Two-dimensional (2D) materials, such as Graphene, h-BN and MoS2, are promising candidates in a number of advanced functional and structural applications, owing to their exceptional electrical, thermal and mechanical properties. In this talk, we first discuss the synthesis of high quality 2D materials and related heterostructures, with our current understanding of some underlying mechanisms. Next, we will report the electrical, opto-electrical and mechanical characterizations of the synthesized 2D materials, with an emphasis on the effect of defects on relevant properties. Finally, we will demonstrate some potential applications of selected 2D materials including using h-BN as high-performance oxidation resistant and anti-corrosion coatings, and 2D catalyst for hydrogen evolution reactions.

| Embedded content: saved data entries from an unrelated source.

Machine-learning estimates for known or invented materials:

[ML-r2SCAN+rVV10] a-In57Te35As8 (remark: a learned potential made the glass): E = 33.7 GPa
[ML-r2SCAN+rVV10] rock salt-type ZrN(110) covered by NiAl(110) (remark: this method failed a lab check): interface separation energy = 2.90 J/m²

Predictions of a model fitted to DFT for possibly hypothetical materials (not calculations):

Hf$_7$Sc$_2$Nb$_3$Ir$_2$ (space group #187) by ML-r2SCAN => shear modulus 44.0 GPa
BaZrUO6 (space group P-31c), O migration by the vacancy mechanism, charge: -2, path: the easiest by ML-HSE06 on a learned potential's paths => migration barrier 0.78 eV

Values estimated by a neural network for known or invented materials (not calculations):

- orthorhombic OSe3Zr2 [Ccc2]: ML-r2SCAN+rVV10 ΔH_f -2.06 eV per atom
- Cd4TeSe3 [Cm], neutral Se vacancy, Se-rich: ML-r2SCAN formation energy E_f 2.84 eV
Estimates, from a fitted model

# ML-estimated second-order elastic constant C44 [GPa]; ML-estimated thermal conductivity [W/(cm K)]; ML-estimated compression modulus [GPa]; ML-estimated Debye temperature θ_D [K]; ML-estimated Young's modulus [gigapascals]
erbium orthoniobate (ErNbO4): 55 0.029 180 430 173
Ag0.99Au0.01 (Fm-3m, cubic): 47.7 4.2 104 220 84
B2CF2 (P-3m1, trigonal): 9.6 0.14 24.0 420 46.4
Fe1.67Cr0.33O3: 79 0.075 204 580 205
LiBrO3: 18.0 0.014 30.4 320 48.0
Ho2Zr2O7 (Fd-3m): 91 0.019 170 510 232
CeO6: 12.3 0.025 27.3 260 40.7
Ga0.943O0.25Se0.75: 16.6 0.041 41.0 230 54
HfH0.16B1.84: 236 0.75 247 670 494
PtNiMg: 62 0.32 149 290 162
Ge0.98Sn0.02O2: 70 0.28 109 530 170
Ni2LuCO2: 48.4 0.13 166 350 175
Ga2LiCs3F10: 12.7 0.011 25.7 230 34.1
SrBrI: 10.7 0.0074 25.4 160 29.2
RbH3C3N3ClO3: 7.5 0.012 16.0 270 22.6
NiK3: 1.69 0.36 7.0 120 6.0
ML-r2SCAN+rVV10 predicts that amorphous Nb66H22N12 at 2.310 g/cm³ (remark: a learned potential made the glass) has a tensile modulus of 172 GPa.

ML-DFT (r2SCAN) gives trigonal Ta₂La₃ScN₂ [P3m1] a plasma frequency of 2.89 eV.

an ML model of a dielectric-dependent hybrid + spin-orbit coupling gives the β-In₀.₂₅Ga₁.₇₅O₃/β-Al₁.₅In₀.₅O₃ heterojunction (substrate: β-In₀.₂₅Ga₁.₇₅O₃(001)) (remark: this method failed a lab check) a ΔE_v (β-In₀.₂₅Ga₁.₇₅O₃ relative to β-Al₁.₅In₀.₅O₃) of 0.30 eV.

ML-DFT (r2SCAN) gives monoclinic Bi₂PdSe₄O₁₂ [P2₁/c] a m_h* of 10.9 m_e.

ML-DFT (r2SCAN) predicts that PtLaAuS3 [Pnma] has a modulus of elasticity in shear of 21.5 GPa.

ML-DFT (r2SCAN) predicts that tetragonal Pd₂La₃B₂N₃ [I4/mmm] has a resistivity ρ at 300 K of 34.7 μΩ-cm.

ML-DFT (r2SCAN) predicts that AlN(101̄0) covered by WC has an interfacial energy per unit area (γ_int) of 3.90 J/m².

ML-DFT (r2SCAN) gives the (113) orthorhombic Hf₄SiP₂ surface [Cmcm] a work function of 3.93 eV.

ML-DFT (r2SCAN) gives ZnGaAlS4 [Pnma] a clamped-ion permittivity ε_∞ computed with the r2SCAN functional of 5.36.

ML-r2SCAN with HSE06 band edges gives AlN(101̄0) covered by V₃Si (remark: this method failed a lab check) an E_c − E_F at the interface of 2.45 eV.

ML-DFT (r2SCAN) predicts that the (101̄4) rhombohedral In₄ZnIr₂ surface [R3̄m] has a surface energy per unit area of 0.97 J/m².

ML-r2SCAN+rVV10 with HSE06 band edges predicts that the fcc Al(100)/orthorhombic KNbO₃(100) interface, coincidence cell 2 (remark: this method failed a lab check) has an E_c − E_F at the interface of 0.00 eV.

ML-r2SCAN+rVV10 with HSE06 band edges gives Fm-3m NaBr(110) on Cmc21 K2Se3(100) a ΔE_v (NaBr relative to K₂Se₃) of -1.97 eV.

ML-r2SCAN with HSE06's shift gives ZrAlON glass (29.3 at.% Zr, 8.8 at.% Al, 42.1 at.% O and 19.8 at.% N) (remark: a learned potential made the glass; this method failed a lab check) a predicted Tauc bandgap E_g of 3.47 eV.

ML-DFT (r2SCAN) gives cubic RuScLiTe [F4̄3m] a static dielectric constant of 35.1.

ML-HSE06 + spin-orbit coupling predicts that the In₀.₄₃₇₅Al₀.₄₃₇₅Ga₀.₁₂₅As/In₀.₅Ga₀.₅As₀.₆₂₅P₀.₃₇₅ heterojunction (substrate: GaAs(001)) (remark: this method failed a lab check) has a ΔE_v (In₀.₄₃₇₅Al₀.₄₃₇₅Ga₀.₁₂₅As relative to In₀.₅Ga₀.₅As₀.₆₂₅P₀.₃₇₅) of -0.05 eV.

ML-DFT (r2SCAN) predicts that rhombohedral CsHf₂P [R3̄m] has an enthalpy of formation of -0.51 eV per atom.

ML-DFT (r2SCAN) predicts that the (100) orthorhombic ZnRu₆Zr₅ surface [Immm] has a work function of 4.24 eV.

ML-DFT (r2SCAN) gives trigonal Hg₂Pt [P3̄m1] a plasma frequency of 6.75 eV.

ML-DFT (r2SCAN) predicts that the Mn–Al antisite pair in tetragonal Al₅MnZr [P4/mmm] (charge: 0) has an energy cost of swapping two nearby atoms of 0.97 eV.

ML-DFT (r2SCAN) predicts that BiPt on top of HfO₂, with 4.5 O/nm² at the interface (remark: a learned potential made the glass) has a W_sep (unrelaxed) of 1.93 J/m².

an ML model of a dielectric-dependent hybrid + spin-orbit coupling gives the KNbO₃/BaGeO₃ heterojunction (substrate: Ba₀.₅Pb₀.₅TiO₃(001)) (remark: this method failed a lab check) a ΔE_c (BaGeO₃ relative to KNbO₃) of -1.11 eV.

ML-r2SCAN, quasi-harmonic to first order predicts that Ra2LuPuO6 [Fm-3m] has a direction-averaged linear expansion coefficient α_L(300 K) computed with the r2SCAN functional of 8.7 ×10⁻⁶ K⁻¹.

ML-r2SCAN, quasi-harmonic to first order gives orthorhombic Ta₆Sc₂K₂Ge₂O₂₃ [P222] a direction-averaged linear expansion coefficient α_L(300 K) computed with the r2SCAN functional of 5.0 ×10⁻⁶ K⁻¹.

Introduction of the speaker:
Jun Lou obtained B.E. and M.S. degrees in Materials Science and Engineering from Tsinghua University and Ohio State University, respectively, and his Ph.D. degree from the Department of Mechanical and Aerospace Engineering and Princeton Materials Institute at Princeton University. After a brief postdoc at Brown University he joined Rice University, and directs the Nanomaterials, Nanomechanics and Nanodevices Lab (N3L). He is currently a full professor and the associate chair of the Department of Materials Science and NanoEngineering. Lou is an AFOSR Young Investigator and a recipient of Charles Duncan Award for Outstanding Academic Achievement at Rice. He is the Editor-in-Chief of Materials Today, the Elsevier flagship journal (Impact factor: 21.7) covering original research and reviews in the broader materials science community. Lou has extensive experience in the synthesis and design of 2D materials beyond Graphene and other nanomaterials; mechanical and multi-physics characterization, and fabrication of advanced material systems and devices. His group has made pioneering contributions in the area of nanomechanics including discovering of the “cold welding” phenomena in Au nanowires and performing the first experimental measurement of the fracture toughness of graphene. He currently serves as the site director for the NSF industry university collaborative research center (IUCRC) of Atomically Thin Multifunctional Coatings (ATOMIC) that has 13 member companies, exploring potential applications of 2D materials in different industries with commercial partners.